KCI Magazines

Our Review on the KCI Magazines made for Glocks.  Click the READ MORE below to read our article

KCI Magazines for Glock

by Jessie Indracusin

Great Deal or Waste of Money?

Many of you own the most popular handgun on the market (or at least a variant of it).  Specifically I am talking about the Glock 17.  I am seeing these magazines popping up at an alarming rate at gun shows and shooting ranges.  So the bottom line, does the KCI do the job for cheaper or is this another piece of crap aftermarket magazine that has no business in a handgun?

The KCI magazine is made in South Korea.  It is offered up to a 1/3 of the price of a Glock factory magazine.  I picked up this 17 shot 9mm magazine at a gun show for $10.00.  I have such horrible luck with aftermarket magazines, I would have been reluctant to even try if the price tag wasn’t so low.  I keep hearing good things from dealers at the gun shows (who are routinely known for being one step below a used car salesman on the trust level).  At the end of the day, when you are at a gun show and the first thing a dealer does is size up how much money you have and what is the maximum amount of money they think they can get from you, in general, they are not the most reliable source of information.

Anyways, so out of curiousity and a benefit to my users, I purchased the KCI Magazine and wanted to do some tests against the Glock, trying to see how this magazine stacks up to the factory.

To be totally honest with you, designing a magazine, which is pretty much a magazine body, spring, floor plate and follower, sounds very straight forward.  So when confronted with these being produced in Asia for slave labor wages, I thought how hard would it be to really copy the most popular magazine (outside of an AR15 magazine) being produced for the American Consumer?

When you compare the magazines side by side, everything looks like an absolute copy.  I was taking some very careful measurements of each of the components and only noticed the following anomolies between the two.  The KCI Magazine has the follower stick up further than the factory Glock Magazines and has more of the follower exposed in the rear of the magazine.  So the real question for me was, how would it hold up firing rounds?  Would it create feeding problems? Will the magazines fit well in the gun? Can you load up the magazine to a full 17 rounds and fire reliably?  These were all sorts of questions I had.

Playing around with the magazines in the studio, I noticed no issue at first.  I was loading the magazines, practicing slide release and sling shotting the slides, it all seemed to work properly in the studio.  My question was how would it survive the range?

 So off the range I go.  I had some shoot tests I needed to do and determined that bringing the KCI magazine along would be a good option.  So I start loading up the gun with standard 115 grain Winchester 9mm Range Ammo.  The 100 round box ammunition you can sometimes get at Walmart for just under $20.00.

Everything seems to be looking good.  I start firing various rounds, no issues, very clean.  I have this strange look of disbelief in my face.  Have I finally found an aftermarket magazine that is both cheap and reliable?  Maybe how fast I shoot the gun will cause problems?  Maybe the magazine would start screwing up after a few hundred rounds?
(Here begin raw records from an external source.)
"P_h and S_h at 900 eV": -3.0}}, {"distance_Å": 1.4, "all_electrons_eV": 3.471, "VASP_eV": {"P and S at 400 eV": 3.103, "P_h and S_h at 900 eV": 3.268}, "error_in_%": {"P and S at 400 eV": -10.6, "P_h and S_h at 900 eV": -5.9}}, {"distance_Å": 1.5, "all_electrons_eV": -1.248, "VASP_eV": {"P and S at 400 eV": -1.531, "P_h and S_h at 900 eV": -1.374}}, {"distance_Å": 1.6, "all_electrons_eV": -4.051, "VASP_eV": {"P and S at 400 eV": -4.24, "P_h and S_h at 900 eV": -4.134}}, {"distance_Å": 1.8, "all_electrons_eV": -6.308, "VASP_eV": {"P and S at 400 eV": -6.388, "P_h and S_h at 900 eV": -6.343}}, {"distance_Å": 2.0, "all_electrons_eV": -6.351, "VASP_eV": {"P and S at 400 eV": -6.384, "P_h and S_h at 900 eV": -6.365}}]}, "run_times": ["a free atom's levels in PySCF, in r²SCAN and then Hartree–Fock, to choose its frozen core, 2 runs (1 atoms): 3 s each on 16 vCPUs (AMD EPYC).", "all-electron runs of a free atom in PySCF: a search of its configurations in r²SCAN, and then LDA, PBE0, ωB97M-V, Hartree–Fock, MP2 and CCSD(T), 2 runs (1 atoms): 8 to 21 s each on 16 vCPUs (AMD EPYC).", "all-electron runs of the pair at each distance in PySCF: a search of its configurations in r²SCAN, and then LDA, PBE0, ωB97M-V, Hartree–Fock, MP2 and CCSD(T) (2 atoms): 1,206 s on 16 vCPUs (AMD EPYC).", "a search of the pair's configurations, in all-electron Hartree–Fock in PySCF (2 atoms): 30 s on 16 vCPUs (AMD EPYC).", "all-electron r²SCAN single points without spin in PySCF, of the pair and its atoms (2 atoms): 33 s on 16 vCPUs (Intel Xeon)."]}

"ωB97M-V": [-17.6, -15.2, -13.6], "spread": [5.2, 4.3, 3.6]}, "log10_rate_per_site_per_second_if_it_were_the_only_reaction": {"r²SCAN+rVV10": [-16.9, -13.9, -11.9], "rev-vdW-DF2": [-18.7, -15.4, -13.1], "optB88-vdW": [-14.5, -12.0, -10.3], "HSE06-D3(BJ)": [-17.6, -14.5, -12.4], "ωB97M-V": [-13.4, -11.1, -9.5], "spread": [5.3, 4.3, 3.6]}}]}}, "on_the_layer_with_one_molecule_missing": {"the_layer_alone": {"room_above_the_roomiest_site_Å": 3.2, "gap_eV": {"r²SCAN+rVV10": 5.55, "HSE06-D3(BJ)": 6.57}, "band_edges_from_the_vacuum_eV": {"r²SCAN+rVV10": {"highest_filled": -6.68, "lowest_empty": -1.13}, "HSE06-D3(BJ)": {"highest_filled": -7.44, "lowest_empty": -0.87}}, "dipole_e_Å": 0.13}, "binding": {"value": {"quantity": "adsorption energy of the whole precursor, which is negative where it binds", "eV": {"r²SCAN+rVV10": -0.95, "HSE06-D3(BJ)": -1.0, "optB88-vdW": -1.23, "rev-vdW-DF2": -0.87, "ωB97M-V": -1.03}, "agreement": "The slab's 5 methods with dispersion agree on the sign, and span 0.36 eV, or 38% of r²SCAN+rVV10's value."}, "held_by": "no bond or hydrogen bond, going by distances", "shortest_distances_Å": {"its H to an inhibitor's H": 2.15}, "height_of_its_Mo_above_the_undisturbed_layer's_highest_heavy_atom_Å": 0.2, "bader_charge_of_the_bound_molecule_e": -0.02}, "reactions": [{"sort": "addition of the face's O–H to its cht ligand and its Mo", "equation": "O–H* + Mo(cht)(CO)₃ → O–Mo(CO)₃(cht·H)*", "outcome": "DFT converged a saddle. On the way in between the inhibitors, the potential found no hump that lay above both its own top of the reaction and a level 1.1 eV under the gas.", "doubts": ["Some of these results are doubtful; see the notes after them."], "values": [{"quantity": "energy of the saddle, from the layer and the gas apart", "eV": {"r²SCAN+rVV10": 0.55, "HSE06-D3(BJ)": 0.63, "optB88-vdW": 0.25, "rev-vdW-DF2": 0.65, "ωB97M-V": 0.49}, "agreement": "The slab's 5 methods with dispersion agree on the sign, and span 0.40 eV, or 73% of r²SCAN+rVV10's value."}, {"quantity": "barrier, from the bound precursor to the saddle", "eV": {"r²SCAN+rVV10": 1.5, "HSE06-D3(BJ)": 1.63, "optB88-vdW": 1.48, "rev-vdW-DF2": 1.53, "ωB97M-V": 1.52}, "agreement": "The slab's 5 methods with dispersion span 0.15 eV, or 10% of r²SCAN+rVV10's value."}, {"quantity": "that top less the same reaction's on the clean face, each from its own reactants apart, in its own cell and at its own best site, which needn't be the same one", "eV": {"r²SCAN+rVV10": 0.5, "HSE06-D3(BJ)": 0.65, "optB88-vdW": 0.51, "rev-vdW-DF2": 0.61, "ωB97M-V": 0.46}, "agreement": "The slab's 5 methods with dispersion agree on the sign, and span 0.19 eV, or 38% of r²SCAN+rVV10's value."}, {"quantity": "reaction energy with all the products on the surface, from the layer and the gas apart", "eV": {"r²SCAN+rVV10": -0.42, "HSE06-D3(BJ)": -0.31, "optB88-vdW": -0.66, "rev-vdW-DF2": -0.18, "ωB97M-V": -0.66}, "agreement": "The slab's 5 methods with dispersion agree on the sign, and span 0.48 eV, or 114% of r²SCAN+rVV10's value."}], "states": [{"state": "the reaction's top", "energy_eV": 0.55, "lengths_Å": {"H97–C164": 1.23, "Mo162–O96": 3.33, "O96–H97": 1.57, "Mo162–C164": 2.44}, "height_of_its_Mo_above_the_undisturbed_layer's_highest_heavy_atom_Å": -1.1, "bonded_neighbours_Å": {"O96": "Si74 1.58", "H97": "C164 1.23", "Mo162": "9 C at 1.97 to 2.61", "C164": "H172 1.10, H97 1.23, C165 1.46, C163 1.52, Mo162 2.44"}, "bader_charges_e": {"O96": -1.52, "H97": 0.26, "Mo162": 1.41, "C164": -0.22}, "gap_eV": {"r²SCAN+rVV10": 2.11, "HSE06-D3(BJ)": 2.92}, "dipole_e_Å": 0.48}, {"state": "the products on the surface", "energy_eV": -0.42, "lengths_Å": {"H97–C164": 1.09, "Mo162–O96": 2.15, "O96–H97": 2.31, "Mo162–C164": 3.1}, "height_of_its_Mo_above_the_undisturbed_layer's_highest_heavy_atom_Å": -1.9, "bonded_neighbours_Å": {"O96": "Si74 1.58, Mo162 2.15", "H97": "C164 1.09", "Mo162": "8 C at 1.96 to 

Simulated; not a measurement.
{"formula": "AlF3", "space_group": "R-3c", "property": "core-level shift in X-ray photoemission", "of": {"line": "F 1s", "reference": "LiF, in space group 225"}, "method": {"name": "r²SCAN without spin–orbit coupling, with a core electron taken out of one atom in a supercell of 64 atoms, and the valence electrons relaxed (ΔSCF). Our own script subtracts the reference crystal's result", "program": "VASP 6.6.1, with our DFT code and pydefect 0.10.1 for a charged supercell's images", "known_error": "We have set no line of F against a measurement. Counted from the valence band's top, O's line in four ionic oxides came out 1.1 to 1.4 eV too high in our tests, and any such error in the reference's line makes this shift too low, unless this crystal shares it."}, "notes": ["The hole leaves the supercell charged. The screening part includes a correction of +1.22 eV for its periodic images, with the electrons' permittivity of 1.9 that our DFT code gives in r²SCAN.", "Counted from the valence band's top, as the known error's measurements of such crystals are too, a shift tells as much of that top as of the atom's charge. Counted from the Fermi level, as most spectra are, the line would lie higher by up to that top's real distance from the conduction band. The top is r²SCAN's, whose error differs between kinds of state, so a small shift between two crystals with unlike tops may be the functional's.", "The reference is counted from its valence band's top, so the shift is higher than it would be from its Fermi level, by up to its gap. The reference's hole is corrected for its periodic images, and that is subtracted with it.", "A positive shift is a higher binding energy than the reference's. The initial-state part is from the level's depth in the ground state, and the screening part is positive where the hole is screened less well than in the reference. Satellites, vibrations and surfaces are left out.", "The level's depth is from the crystal's own cell, and the screening part from two runs of the supercell with the same settings, with the hole and without. There the hole's atom is a species of its own, and the others may have softer PAW files.", "The reference was calculated at its measured structure.", "The remaining notes are on the crystal's structure and ground state.", "The gap of a halide in r²SCAN is typically 25 to 35% too narrow, by our tests."], "values": {"binding_energy_shift_eV": 0.86, "initial_state_part_eV": 0.55, "screening_part_eV": 0.31, "counted_from": "the valence band's top", "reference_counted_from": "the valence band's top"}, "structure": {"cell": {"a": 4.884, "c": 12.482}, "sites": [["Al", "6b", 0, 0, 0], ["F", "18e", 0.4136, 0, 0.25]], "relaxed_in": "r²SCAN", "starting_structure": "a measured one from the Crystallography Open Database"}, "ground_state": {"method": "r²SCAN", "program": "our DFT code", "energy_above_hull_meV_per_atom": 0, "magnetic_order": "none"}, "notes_on_the_results": {"notes": ["Only the shift is given, since we have no measured line of the reference to set a scale."]}, "run_times": {"this_property": ["Our DFT code, r²SCAN DFPT permittivity and Born charges with their ground state, 2 runs: 6 s (8 atoms, 5×5×5 k-mesh, 5×5×5 k-mesh for the density and further k-points of its own for the field's response) and 19 s (2 atoms, 8×8×8 k-mesh, 8×8×8 k-mesh for the density and further k-points of its own for the field's response) on 4 vCPUs.", "pydefect, image-charge correction, 2 runs: 2 s each on 4 vCPUs (AMD EPYC).", "Its runs, timed or not, include those on its reference."]}}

My mind was starting to wonder what type of torture tests could I do?  Then all of a sudden, critical show stopper.

I push the eject button on my Glock 17 and nothing happens?  Curious, I pull the magazine out of the bottom of the gun and stick the empty magazine back in again.  Push the magazine release, nothing.  I put a Glock factory magazine in the gun, push the button, magazine drops cleanly and hits the floor perfectly.  Surely KCI would not create a magazine that wouldn’t even survive a basic empty magazine drop test.  Wrong.  I even started to violently shake the gun, trying to force the magazine to drop out of the bottom.  Nothing.  This magazine was stuck in this gun as tight as Donald Trump’s toupe on his head.

So at that point, all further tests ended.  Any magazine that does not drop free from a gun is a dangerous magazine.  Everyone needs to train with speed loading there guns.  When a gun goes dry, the fastest way to reload is letting the empty magazine hit the ground and slapping a fresh magazine in.  Having to pull the magazine from the bottom of the gun is a complete show stopper.  This is a definite DO NOT BUY magazine (unless you are doing a shooting competition and want to screw up your rival by carefully mixing these magazines in with his.